I'll throw my 25 cents in here. A few years ago I suffered repetative stress in the elbow and upper arm area. I was working full-time [ah, the days] as an editor, but working from home at a poorly setup workstation. One day, with very little preceeding trouble, I began suffering incredible pain while using the keyboard and mouse. Wound up seeing a doctor and being forbidden to use my arm for a month. No computer, no writing, no lifting ... horribly dull. After two months of recuperative rest, exercises, and frustration at not being able to do what I was used to doing, I went back to work with ergonomic improvements to my work area. The first thing I was told to do was scrap the mouse and get a track ball. Also put the keyboard on a lowered tray and adjusted the height of my tray, chair, and monitor into proper position for the least amount of strain.
Then there were the breaks; I never used to take them. Now I make a point to do so. I think that working at home was the source of many problems because when one is at an office, with other people pulling you away all the time, you takes breaks without thinking. At home, I would just work through and only get up to use the bathroom or eat/drink. The day I had the major problem, I had been transcribing for something like six hours without a real break. Now I know better.

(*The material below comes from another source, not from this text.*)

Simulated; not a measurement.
{"step": "CH3NCH(O)O* → CH3N* + HCOO*", "face": "Cu(111)", "about": "Part of a network of reactions for the thermal atomic layer deposition of Cu on itself. The slab was cut from the crystal at rev-vdW-DF2's lattice (a = 3.608 Å), and is 6.2 Å thick, with its lowest 50% of atoms held. In rev-vdW-DF2's tests of this slab with Cl, CO and an adatom, a finer k-mesh than the energies' moved an energy of adsorption by up to 0.02 eV (1.4%), a wider cell (where the site was the same) by 0.03 eV (2.2%), and more held layers by 0.04 eV (3.0%), where the percentages are of those energies' mean size.", "method": "Plane-wave PAW DFT in our DFT code. rev-vdW-DF2 made the structures and vibrations, from starts that learned potentials proposed, and r²SCAN+rVV10, optB88-vdW and RPBE are single points on those structures. optB88-vdW is close kin to rev-vdW-DF2, so their agreement shows little, and RPBE has no dispersion, so it binds large fragments too weakly. A star marks what is adsorbed. Each fragment is alone in its cell on a clean face, where a film that grows is crowded and rough. Energies are electronic, with no zero-point energy unless they say so. The slab is Cu64, with its lowest 32 atoms held, in a cell of 0.90 nm² by 22.5 Å, with a dipole correction. Its k-mesh is 2×2 shifted for structures and 4×4 shifted for energies, which are extrapolated from a Gaussian smearing of 0.2 eV. Each energy had a search for lower electronic states. rev-vdW-DF2's also tested for a magnet, and the other methods have spin only where it found one. Reactants and products are each at their lowest found, and apart, from runs that aren't among those timed here. Atoms count as bonded within 1.22 times the sum of their covalent radii plus 0.1 Å, and hollows of different stacking aren't told apart.", "search": "The learned potential PET-MAD began 18 scans and 40 guesses with the bonds half made, and refined the lowest, which it also tried at 24 other places. Another learned potential climbed from 32 copies of the lowest tops. DFT tried 3 of the lowest paths, and a lower one may exist. Moves between sites and conformers are taken to be faster than the step. One calculator jumped between all these structures, which is the likely cause of any warning on its trajectory's energy.", "known_errors": ["Against 15 barriers of small molecules on Ru, Rh, Ir and NiAl, derived from measurements (three are those of functionals that match molecular beams, one of them RPBE), the mean absolute error was 0.41 eV (46% of the mean size) in rev-vdW-DF2, 0.50 (55%) in r²SCAN+rVV10, 0.35 (39%) in optB88-vdW and 0.16 (18%) in RPBE. On average rev-vdW-DF2 put the 7 from the gas 0.56 eV (77%) too low, the 5 splittings on the surface 0.29 eV (31%) too low and the 3 recombinations 0.28 eV (22%) too high. In rev-vdW-DF2, 29 differences between them of over 0.2 eV (0.87 on average) were 58% off, and 86% had the right sign. So rev-vdW-DF2 missed our pass mark (0.2 eV and 25%, with differences under 50% off and 85% right in sign). RPBE met it. Trends between faces are barely tested. No measured case had a halogen, a precursor or a large ligand, or was on Mo or a silicide.", "A random 162 steps were searched again on PET-MAD alone, about three times as hard and from another seed. In rev-vdW-DF2 its top was over 0.1 eV lower (about 14% of a typical barrier) in 24, and that much higher in 11. Only 10 of the lower ones were converged saddles that lead to the products, and those were at most 0.5 eV lower.", "As a test of the program alone, VASP made r²SCAN+rVV10 single points on the same structures for 83 steps of smaller fragments without spin. Its barriers differed from our DFT code's by a mean 0.003 eV (0.5% of their mean size), and by at most 0.01."], "outcome": "The top is a saddle that was converged on DFT's forces, with a negative curvature along its mode. DFT relaxations from its two sides gave the structures before and after it.", "top_above_the_reactants_eV": {"rev-vdW-DF2": 0.4, "r²SCAN+rVV10": 0.44, "optB88-vdW": 0.4, "RPBE": 0.31, "range": "0.13 eV, 34% of their mean size (0.04 eV without RPBE)"}, "reaction_energy_eV": {"rev-vdW-DF2": -1.12, "r²SCAN+rVV10": -1.04, "optB88-vdW": -1.14, "RPBE": -1.49, "range": "0.45 eV, 38% of their mean size (0.10 eV without RPBE)", "signs": "agree"}, "rates": {"about": "By transition-state theory, at kT/h over the highest in free energy of the top and the two sides, with no tunnelling, diffusion or count of equivalent paths. Where two fragments meet, a constant is per site, and is to be multiplied by both coverages. The adsorbate's atoms vibrate harmonically on a rigid slab, with imaginary modes and those under 50 cm⁻¹ raised to that, which understates the entropy of what is loosely bound.", "°C": [200, 300, 400], "forward": {"rev-vdW-DF2_zero_point_change_to_the_top_eV": -0.05, "rev-vdW-DF2_prefactor_over_the_top_at_300_°C_per_s": "1.4e+13", "log10_rate_constant_per_s": {"rev-vdW-DF2": [9.3, 10.0, 10.5], "r²SCAN+rVV10": [8.9, 9.7, 10.2], "optB88-vdW": [9.3, 10.0, 10.5], "RPBE": [10.3, 10.8, 11.2], "range": [1.4, 1.1, 1.0], "range_without_RPBE": [0.4, 0.3, 0.3]}}, "backward": {"rev-vdW-DF2_zero_point_change_to_the_top_eV": -0.04, "rev-vdW-DF2_prefactor_over_the_top_at_300_°C_per_s": "8.5e+11", "log10_rate_constant_per_s": {"rev-vdW-DF2": [-3.9, -1.1, 0.8], "r²SCAN+rVV10": [-3.5, -0.8, 1.1], "optB88-vdW": [-4.1, -1.3, 0.6], "RPBE": [-6.9, -3.6, -1.3], "range": [3.4, 2.8, 2.4], "range_without_RPBE": [0.6, 0.5, 0.5]}}}, "in_rev-vdW-DF2": {"apart": {"CH3NCH(O)O*": "N to 2 Cu; C to 1 Cu; O to 3 Cu (×2)", "CH3N*": "N to 3 Cu", "HCOO*": "O to 1 Cu (×2)"}, "along_the_path": {"before": {"eV_against_the_top_on_the_structures_mesh": -0.34, "parting_N5–C6_Å": 1.5, "bonded": "N to 2 Cu; O to 2 Cu; O to 1 Cu"}, "top": {"eV_against_the_top_on_the_structures_mesh": 0.0, "parting_N5–C6_Å": 1.92, "bonded": "N to 3 Cu; O to 2 Cu; O to 1 Cu"}, "after": {"eV_against_the_top_on_the_structures_mesh": -1.56, "parting_N5–C6_Å": 3.75, "bonded": "N to 3 Cu; O to 1 Cu (×2)"}}, "at_the_top": {"bonds_to_the_slab_Å": {"N5–Cu(s)": [1.93, 2.05, 2.31], "O8–Cu(s)": [2.0, 2.1], "O9–Cu(s)": [1.95]}, "own_bonds_Å": {"C1–H2": 1.1, "C1–H3": 1.11, "C1–H4": 1.1, "C1–N5": 1.47, "C6–H7": 1.11, "C6–O8": 1.36, "C6–O9": 1.29}, "bader_charge_e": -1.4, "bader_charges_e": {"C1": 0.31, "H2": -0.0, "H3": 0.02, "H4": 0.01, "N5": -0.96, "C6": 1.41, "H7": 0.05, "O8": -1.09, "O9": -1.13}, "work_function_eV": {"clean": 5.02, "with_it": 4.89}, "d_band_centre_of_the_bonded_atoms_when_clean_eV": -2.44, "largest_move_of_a_slab_atom_Å": 0.19, "wavenumbers_cm-1": "430i 87 94 120 187 223 235 292 322 358 433 491 691 958 988 1044 1068 1102 1257 1289 1374 1412 1419 2862 2897 2911 2939", "structure_Å": "C1 0.00 0.00 2.64; H2 0.61 0.88 2.38; H3 -0.74 0.34 3.39; H4 0.66 -0.74 3.13; N5 -0.70 -0.59 1.49; C6 -1.64 -2.11 2.22; H7 -1.34 -1.95 3.27; O8 -0.97 -3.14 1.63; O9 -2.89 -1.91 1.95; Cu(s) 0.88 0.24 0.04; Cu(s) -1.70 0.32 0.12; Cu(s) -0.23 -1.98 0.06; Cu(s) -1.69 -4.19 0.09; Cu(s) -3.10 -1.95 0.01"}}, "run_times": ["a search for a fragment's poses with the learned potential PET-MAD (73 atoms): 681 s on 16 vCPUs (AMD EPYC).", "a search for a step's saddles with the learned potential PET-MAD (73 atoms): 358 s on 16 vCPUs (AMD EPYC).", "rev-vdW-DF2 search for a saddle and its ends in our DFT code, with the learned potential PET-MAD choosing the steps, 2 runs (73 atoms): 791 to 1,023 s each on 16 vCPUs (Intel Xeon).", "rev-vdW-DF2 relaxation of a slab in our DFT code (64 atoms): 33 s on 16 vCPUs (AMD EPYC).", "rev-vdW-DF2 single point on a slab in our DFT code, with a search for lower electronic states, 3 runs (64 to 73 atoms): 61 to 339 s each on 16 vCPUs (AMD EPYC, Intel Xeon).", "r²SCAN+rVV10 single point on a slab in our DFT code, with a search for lower electronic states, 2 runs (64 to 73 atoms): 156 to 382 s each on 16 vCPUs (AMD EPYC, Intel Xeon).", "optB88-vdW single point on a slab in our DFT code, with a search for lower electronic states, 2 runs (64 to 73 atoms): 51 to 238 s each on 16 vCPUs (AMD EPYC, Intel Xeon).", "RPBE single point on a slab in our DFT code, with a search for lower electronic states, 2 runs (64 to 73 atoms): 42 to 104 s each on 16 vCPUs (AMD EPYC, Intel Xeon).", "searches for saddles and their ends with a learned potential, and not DFT (73 atoms): 15 s on one shared H100.", "rev-vdW-DF2 force constants of an adsorbate by finite differences in our DFT code, 2 runs (73 atoms): 372 to 446 s each on 16 vCPUs (AMD EPYC)."]}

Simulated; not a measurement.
{"formula": "HfNiSn", "space_group": "F-43m", "property": "relaxed structure and ground state", "method": {"name": "vdW-DF-cx", "program": "VASP 6.6.1", "in_general": "The crystal is relaxed with density functional theory in VASP, a plane-wave PAW code, using vdW-DF-cx, a nonlocal van der Waals functional, with spin. DFT starts from a learned potential's guess (PET-MAD or PET-OMat) where that lies near the starting structure, and from the starting structure too where the guess goes far. A few collinear magnetic orders are tried wherever a moment survives, and the relaxation keeps the starting symmetry unless such an order lowers it. All this is at 0 K, for perfectly ordered crystals, without zero-point energy, spin–orbit coupling or a Hubbard U. VASP gives the energies, forces and stresses, and our own optimiser moves the atoms and the cell, with the stress corrected for the finite cutoff."}, "values": {"volume_Å3_per_atom": 18.4, "density_g_per_cm3": 10.7, "formation_energy_eV_per_atom": -0.661, "band_gap_eV": 0.4, "least_direct_gap_eV": 1.1, "magnetic_order": "none"}, "structure": {"cell": {"a": 6.044}, "sites": [["Hf", "4a", 0, 0, 0], ["Ni", "4c", 0.25, 0.25, 0.25], ["Sn", "4b", 0.5, 0.5, 0.5]], "relaxed_in": "vdW-DF-cx", "starting_structure": "a calculated one from the Materials Project", "before_relaxation": {"space_group": "F-43m", "cell": {"a": 6.069}, "sites": [["Hf", "4a", 0, 0, 0], ["Ni", "4c", 0.25, 0.25, 0.25], ["Sn", "4b", 0.5, 0.5, 0.5]]}}, "notes_on_the_results": {"notes": ["Relaxed HfNiSn: space group F-43m, 3 atoms in the primitive cell, 18.40 Å³ per atom, 10.70 g/cm³", "Neighbours: Hf has 4 Ni at 2.62 Å and 6 Sn at 3.02 Å. Ni has 4 Sn at 2.62 Å and 4 Hf at 2.62 Å. Sn has 4 Ni at 2.62 Å and 6 Hf at 3.02 Å.", "Formation energy: −0.661 eV per atom, from hcp Hf (space group P6_3/mmc), ferromagnetic fcc Ni (space group Fm-3m) and white Sn (space group I4_1/amd; vdW-DF-cx puts this form 56 meV per atom lower than grey Sn).", "Magnetism: no moments survive from a start with parallel spins.", "Band gap (vdW-DF-cx): 0.40 eV, indirect, from Γ to X. The least direct gap is 1.10 eV, at X."]}, "run_times": {"this_calculation": ["VASP, vdW-DF-cx single point, 5 runs (3 atoms): from 18 s (6×6×6 k-mesh, light settings) to 50 s (6×6×6 k-mesh, spin-polarised, light settings) on 16 vCPUs, summing to 2.4 min.", "The learned potential PET-OMat, finite-difference Hessian to precondition DFT's relaxation (3 atoms): 10 s on 4 vCPUs (AMD EPYC).", "VASP, vdW-DF-cx relaxation (3 atoms, 6×6×6 k-mesh, 3 steps): 48 s on 16 vCPUs (AMD EPYC).", "VASP, vdW-DF-cx single point with band energies (3 atoms, 7×7×7 k-mesh, bands at 90 k-points): 34 s on 16 vCPUs (Intel Xeon).", "Together these used 60 vCPU-minutes."]}}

With changes to my work area and habits, I have rarely had any problems since. Laptops are a real issue, though. Unless you have it connected to a proper ergonomic desk setup, just about any position you use it in is going to strain something. When I use it on the sofa [bad me] it's my back that suffers. I only do that for quick e-mail and simple computer work and try very hard to sit here at my desk like a good girl for most things.
[I'm with PeeDee on not being able to use those butterfly keyboards. I'm a glorified hunt-and-peck typist, and it's just too hard to do on that setup.]